\input harvmac
\input epsf

\Title{\vbox{\baselineskip12pt\hbox{KUCP-0163}\hbox{}}}
{\centerline{Gravitational Stability and Extra Timelike Dimensions}}

\centerline{Satoshi Matsuda\footnote{$^\dagger$}{matsuda@phys.h.kyoto-u.ac.jp}}
{\it \centerline{Department of Fundamental Sciences, FIHS}
\centerline{Kyoto University, Kyoto 606-8501, Japan}}
\medskip
\centerline{Shigenori Seki\footnote{$^\ddagger$}{seki@phys.h.kyoto-u.ac.jp} }
{\it \centerline{Graduate School of Human and Environmental Studies}
\centerline{Kyoto University, Kyoto 606-8501, Japan}}

\vskip .3in

\centerline{{\bf abstract}}

Tachyonic Kaluza-Klein modes normally appear from the compactification of extra 
timelike dimensions with scale $L$ and lead to some instabilities of physical systems. 
We calculate the contribution of tachyonic gravitons to the self energies of 
spherical massive bodies of radius $R$ and discuss their possible gravitational stability.
We find that some spherical bodies can be stable at critical radii $R=2\pi L p$ 
for some positive integers $p$.
We also prove the generic property of massive bodies that 
for the range $0<R\leq\pi L$ the gravitational force due to the ordinary massless graviton exchange 
is screened by the Kaluza-Klein mode exchange of tachyonic gravitons.

********

Your instructions — According to the abstract on gravitational stability and extra timelike dimensions, at what critical radii can some spherical bodies be stable?

********

Relaxed structures: MgNbOsGa

In MgNbOsGa, every Mg atom was replaced by Be, Ca or Sr. Each began in the structure of MgNbOsGa, and the atoms and the lattice relaxed within its symmetry.

MgNbOsGa (F-43m), relaxed in LAK (VASP):
{"group": "F-43m", "cell": {"a": 6.33}, "sites": [["Ga", "4d", 0.25, 0.25, 0.75], ["Mg", "4a", 0, 0, 0], ["Nb", "4c", 0.25, 0.25, 0.25], ["Os", "4b", 0, 0, 0.5]]}

MgNbOsGa (F-43m), relaxed in CAM-B3LYP (VASP):
{"group": "F-43m", "cell": {"a": 6.25}, "sites": [["Ga", "4d", 0.25, 0.25, 0.75], ["Mg", "4a", 0, 0, 0], ["Nb", "4c", 0.25, 0.25, 0.25], ["Os", "4b", 0, 0, 0.5]]}

MgNbOsGa (F-43m), relaxed in LDA (SIESTA):
{"group": "F-43m", "cell": {"a": 6.208}, "sites": [["Ga", "4d", 0.25, 0.25, 0.75], ["Mg", "4a", 0, 0, 0], ["Nb", "4c", 0.25, 0.25, 0.25], ["Os", "4b", 0, 0, 0.5]]}

BeNbOsGa (F-43m), unstable to distortion according to a learned potential, relaxed in PBEsol (Quantum ESPRESSO):
{"group": "F-43m", "cell": {"a": 6.036}, "sites": [["Be", "4a", 0, 0, 0], ["Ga", "4d", 0.25, 0.25, 0.75], ["Nb", "4c", 0.25, 0.25, 0.25], ["Os", "4b", 0, 0, 0.5]]}

BeNbOsGa (F-43m), unstable to distortion according to a learned potential, relaxed in r2SCAN (VASP):
{"group": "F-43m", "cell": {"a": 6.066}, "sites": [["Be", "4a", 0, 0, 0], ["Ga", "4d", 0.25, 0.25, 0.75], ["Nb", "4c", 0.25, 0.25, 0.25], ["Os", "4b", 0, 0, 0.5]]}

BeNbOsGa (F-43m), unstable to distortion according to a learned potential, relaxed in LAK (VASP):
{"group": "F-43m", "cell": {"a": 6.132}, "sites": [["Be", "4a", 0, 0, 0], ["Ga", "4d", 0.25, 0.25, 0.75], ["Nb", "4c", 0.25, 0.25, 0.25], ["Os", "4b", 0, 0, 0.5]]}

BeNbOsGa (F-43m), unstable to distortion according to a learned potential, relaxed in CAM-B3LYP (VASP):
{"group": "F-43m", "cell": {"a": 6.055}, "sites": [["Be", "4a", 0, 0, 0], ["Ga", "4d", 0.25, 0.25, 0.75], ["Nb", "4c", 0.25, 0.25, 0.25], ["Os", "4b", 0, 0, 0.5]]}

CaNbOsGa (F-43m), relaxed in PBEsol (Quantum ESPRESSO):
{"group": "F-43m", "cell": {"a": 6.423}, "sites": [["Ca", "4a", 0, 0, 0], ["Ga", "4d", 0.25, 0.25, 0.75], ["Nb", "4c", 0.25, 0.25, 0.25], ["Os", "4b", 0, 0, 0.5]]}

CaNbOsGa (F-43m), relaxed in r2SCAN (VASP):
{"group": "F-43m", "cell": {"a": 6.472}, "sites": [["Ca", "4a", 0, 0, 0], ["Ga", "4d", 0.25, 0.25, 0.75], ["Nb", "4c", 0.25, 0.25, 0.25], ["Os", "4b", 0, 0, 0.5]]}

CaNbOsGa (F-43m), relaxed in LAK (VASP):
{"group": "F-43m", "cell": {"a": 6.555}, "sites": [["Ca", "4a", 0, 0, 0], ["Ga", "4d", 0.25, 0.25, 0.75], ["Nb", "4c", 0.25, 0.25, 0.25], ["Os", "4b", 0, 0, 0.5]]}

CaNbOsGa (F-43m), relaxed in CAM-B3LYP (VASP):
{"group": "F-43m", "cell": {"a": 6.463}, "sites": [["Ca", "4a", 0, 0, 0], ["Ga", "4d", 0.25, 0.25, 0.75], ["Nb", "4c", 0.25, 0.25, 0.25], ["Os", "4b", 0, 0, 0.5]]}

SrNbOsGa (F-43m), unstable to distortion according to a learned potential, relaxed in PBEsol (Quantum ESPRESSO):
{"group": "F-43m", "cell": {"a": 6.576}, "sites": [["Ga", "4d", 0.25, 0.25, 0.75], ["Nb", "4c", 0.25, 0.25, 0.25], ["Os", "4b", 0, 0, 0.5], ["Sr", "4a", 0, 0, 0]]}

SrNbOsGa (F-43m), unstable to distortion according to a learned potential, relaxed in r2SCAN (VASP):
{"group": "F-43m", "cell": {"a": 6.637}, "sites": [["Ga", "4d", 0.25, 0.25, 0.75], ["Nb", "4c", 0.25, 0.25, 0.25], ["Os", "4b", 0, 0, 0.5], ["Sr", "4a", 0, 0, 0]]}

SrNbOsGa (F-43m), unstable to distortion according to a learned potential, relaxed in LAK (VASP):
{"group": "F-43m", "cell": {"a": 6.733}, "sites": [["Ga", "4d", 0.25, 0.25, 0.75], ["Nb", "4c", 0.25, 0.25, 0.25], ["Os", "4b", 0, 0, 0.5], ["Sr", "4a", 0, 0, 0]]}

SrNbOsGa (F-43m), unstable to distortion according to a learned potential, relaxed in CAM-B3LYP (VASP):
{"group": "F-43m", "cell": {"a": 6.629}, "sites": [["Ga", "4d", 0.25, 0.25, 0.75], ["Nb", "4c", 0.25, 0.25, 0.25], ["Os", "4b", 0, 0, 0.5], ["Sr", "4a", 0, 0, 0]]}

SrNbOsGa (F-43m), unstable to distortion according to a learned potential, relaxed in LDA (SIESTA):
{"group": "F-43m", "cell": {"a": 6.532}, "sites": [["Ga", "4d", 0.25, 0.25, 0.75], ["Nb", "4c", 0.25, 0.25, 0.25], ["Os", "4b", 0, 0, 0.5], ["Sr", "4a", 0, 0, 0]]}

Relaxed surfaces of LaSc2Ag3O6 (P63/mcm)

Miller indices refer to the conventional cell with roughly a = 5.9 Å, c = 12.3 Å. A slab's termination, or an adsorbate's site, needn't be the most stable one. Unless it was free, the lattice is the bulk crystal's, which may come from another functional.

A (11-20) slab (24 Ag, 8 La, 48 O and 16 Sc atoms), relaxed in r2SCAN:
96
Lattice="10.1943 0 0 0 12.4127 0 0 0 26.6603" pbc="T T F"
O 1.929 1.037 8.041
O 8.265 1.037 8.041
O 1.929 5.169 8.041
O 8.265 5.169 8.041
Ag 1.997 3.103 8.093
Ag 8.198 3.103 8.093
O 5.097 1.083 8.26
Ag 5.097 3.103 8.265
O 5.097 5.123 8.26
La 0 0.078 8.775
La 0 6.128 8.775
Sc 3.457 0.247 9.06
Sc 6.737 0.247 9.06
Sc 3.457 5.959 9.06
Sc 6.737 5.959 9.06
O 5.097 7.271 9.649
O 5.097 11.348 9.649
Ag 5.097 9.31 9.718
O 1.895 7.243 9.977
O 8.299 7.243 9.977
O 1.895 11.376 9.977
O 8.299 11.376 9.977
Ag 1.926 9.31 10.111
Ag 8.268 9.31 10.111
O 3.315 1.023 10.92
O 6.88 1.023 10.92
Ag 0 3.103 10.942
Ag 3.363 3.103 10.917
Ag 6.832 3.103 10.917
O 3.315 5.183 10.92
O 6.88 5.183 10.92
O 0 1.006 10.962
O 0 5.201 10.962
Sc 1.686 6.257 11.822
Sc 8.509 6.257 11.822
Sc 1.686 12.362 11.822
Sc 8.509 12.362 11.822
La 5.097 6.521 11.924
La 5.097 12.098 11.924
O 0 7.212 12.679
Ag 0 9.31 12.726
O 0 11.407 12.679
O 3.158 7.278 13.006
O 7.036 7.278 13.006
Ag 3.096 9.31 13.041
Ag 7.098 9.31 13.041
O 3.158 11.341 13.006
O 7.036 11.341 13.006
Ag 2.001 3.103 13.619
Ag 8.194 3.103 13.619
O 1.939 1.071 13.654
O 8.255 1.071 13.654
O 1.939 5.135 13.654
O 8.255 5.135 13.654
Ag 5.097 3.103 13.934
O 5.097 1.006 13.982
O 5.097 5.201 13.982
La 0 0.315 14.736
La 0 5.892 14.736
Sc 3.412 0.05 14.839
Sc 6.783 0.05 14.839
Sc 3.412 6.156 14.839
Sc 6.783 6.156 14.839
O 1.783 7.23 15.74
O 5.097 7.212 15.699
O 8.412 7.23 15.74
Ag 1.735 9.31 15.743
Ag 5.097 9.31 15.719
Ag 8.46 9.31 15.743
O 1.783 11.39 15.74
O 5.097 11.407 15.699
O 8.412 11.39 15.74
Ag 3.171 3.103 16.549
Ag 7.023 3.103 16.549
O 3.202 1.037 16.684
O 6.992 1.037 16.684
O 3.202 5.17 16.684
O 6.992 5.17 16.684
Ag 0 3.103 16.942
O 0 1.065 17.011
O 0 5.141 17.011
Sc 1.64 6.453 17.601
Sc 8.554 6.453 17.601
Sc 1.64 12.166 17.601
Sc 8.554 12.166 17.601
La 5.097 6.284 17.885
La 5.097 12.335 17.885
O 0 7.29 18.4
Ag 0 9.31 18.396
O 0 11.329 18.4
O 3.168 7.243 18.619
O 7.027 7.243 18.619
Ag 3.101 9.31 18.568
Ag 7.094 9.31 18.568
O 3.168 11.376 18.619
O 7.027 11.376 18.619

A (21-30) slab (36 Ag, 12 La, 72 O and 24 Sc atoms), relaxed in r2SCAN with the first 64 atoms held:
144
Lattice="12.4127 0 0 0 15.572 0 0 0 28.1424" pbc="T T F"
O 1.04 8.313 11.688
Ag 3.103 8.331 11.673
O 5.166 8.313 11.688
Sc 0 13.347 11.824
Sc 6.206 13.347 11.824
O 7.247 3.162 11.891
Ag 9.31 3.183 11.899
O 11.373 3.162 11.891
O 1.04 4.624 12.398
Ag 3.103 4.603 12.391
O 5.166 4.624 12.398
Sc 0 10.011 12.466
Sc 6.206 10.011 12.466
O 7.247 15.045 12.601
Ag 9.31 15.028 12.616
O 11.373 15.045 12.601
O 7.247 11.825 12.904
Ag 9.31 11.821 12.882
O 11.373 11.825 12.904
La 0 6.674 13.108
La 6.206 6.674 13.108
O 1.04 1.522 13.311
Ag 3.103 1.526 13.334
O 5.166 1.522 13.311
O 1.04 13.875 13.614
Ag 3.103 13.892 13.6
O 5.166 13.875 13.614
Sc 0 3.337 13.75
Sc 6.206 3.337 13.75
O 7.247 8.723 13.818
Ag 9.31 8.745 13.825
O 11.373 8.723 13.818
O 1.04 10.186 14.324
Ag 3.103 10.164 14.317
O 5.166 10.186 14.324
Sc 0 0 14.392
Sc 6.206 0 14.392
O 7.247 5.034 14.528
Ag 9.31 5.017 14.543
O 11.373 5.034 14.528
O 7.247 1.815 14.831
Ag 9.31 1.81 14.809
O 11.373 1.815 14.831
La 0 12.235 15.034
La 6.206 12.235 15.034
O 1.04 7.084 15.238
O 5.166 7.084 15.238
Ag 3.103 7.088 15.26
O 1.04 3.864 15.541
Ag 3.103 3.881 15.526
O 5.166 3.864 15.541
Sc 0 8.898 15.677
Sc 6.206 8.898 15.677
O 7.247 14.285 15.744
O 11.373 14.285 15.744
Ag 9.31 14.306 15.752
Ag 3.103 0.154 16.244
O 1.04 0.175 16.251
O 5.166 0.175 16.251
Sc 0 5.561 16.319
Sc 6.206 5.561 16.319
O 7.247 10.596 16.454
Ag 9.31 10.578 16.469
O 11.373 10.596 16.454
O 1.037 12.842 7.926
O 5.169 12.842 7.926
Ag 3.103 12.864 7.955
Ag 3.103 8.818 8.648
O 1.031 8.929 8.622
O 5.176 8.929 8.622
Sc 6.219 14.266 8.861
Sc 12.4 14.266 8.861
O 7.267 0.332 9.028
O 11.352 0.332 9.028
Ag 9.31 0.326 9.078
La 0.272 10.982 9.145
La 5.935 10.982 9.145
Ag 3.103 5.956 9.544
O 1.07 5.986 9.555
O 5.136 5.986 9.555
O 1.042 2.859 9.918
Ag 3.103 2.898 9.93
O 5.164 2.859 9.918
Sc 0.162 7.717 9.966
Sc 6.045 7.717 9.966
O 7.227 12.949 9.966
O 11.392 12.949 9.966
Ag 9.31 13.038 10.12
O 1.037 14.619 10.519
O 5.169 14.619 10.519
Sc 0.194 4.505 10.588
Sc 6.013 4.505 10.588
O 7.227 9.501 10.601
O 11.392 9.501 10.601
Ag 3.103 14.536 10.581
Ag 9.31 9.523 10.729
La 6.285 1.197 11.04
La 12.334 1.197 11.04
O 7.265 6.275 10.981
O 11.354 6.275 10.981
Ag 9.31 6.301 11.128
O 1.05 11.491 11.324
O 5.156 11.491 11.324
Ag 3.103 11.504 11.39
O 7.257 7.418 16.818
Ag 9.31 7.405 16.753
O 11.362 7.418 16.818
Ag 3.103 12.608 17.014
La 0.079 2.14 17.103
La 6.128 2.14 17.103
O 1.059 12.634 17.162
O 5.147 12.634 17.162
Ag 3.103 9.385 17.414
O 1.021 9.408 17.541
O 5.185 9.408 17.541
O 7.244 4.29 17.623
O 11.375 4.29 17.623
Ag 9.31 4.373 17.562
Sc 6.4 14.404 17.554
Sc 12.219 14.404 17.554
Ag 3.103 5.871 18.023
Ag 9.31 0.439 18.213
O 7.249 0.478 18.224
O 11.37 0.478 18.224
O 1.02 5.96 18.176
O 5.186 5.96 18.176
Sc 6.368 11.192 18.176
Sc 12.251 11.192 18.176
O 7.277 12.923 18.587
O 11.342 12.923 18.587
Ag 9.31 12.953 18.598
La 6.478 7.926 18.998
La 12.141 7.926 18.998
O 1.061 3.004 19.114
Ag 3.103 3.011 19.065
O 5.145 3.004 19.114
Sc 0.012 4.643 19.282
Sc 6.194 4.643 19.282
O 7.237 9.98 19.52
O 11.382 9.98 19.52
Ag 9.31 10.091 19.494
Ag 9.31 6.045 20.188
O 7.243 6.067 20.216
O 11.376 6.067 20.216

********

Problem solution — At $R=2\pi L p$ for some positive integers $p$.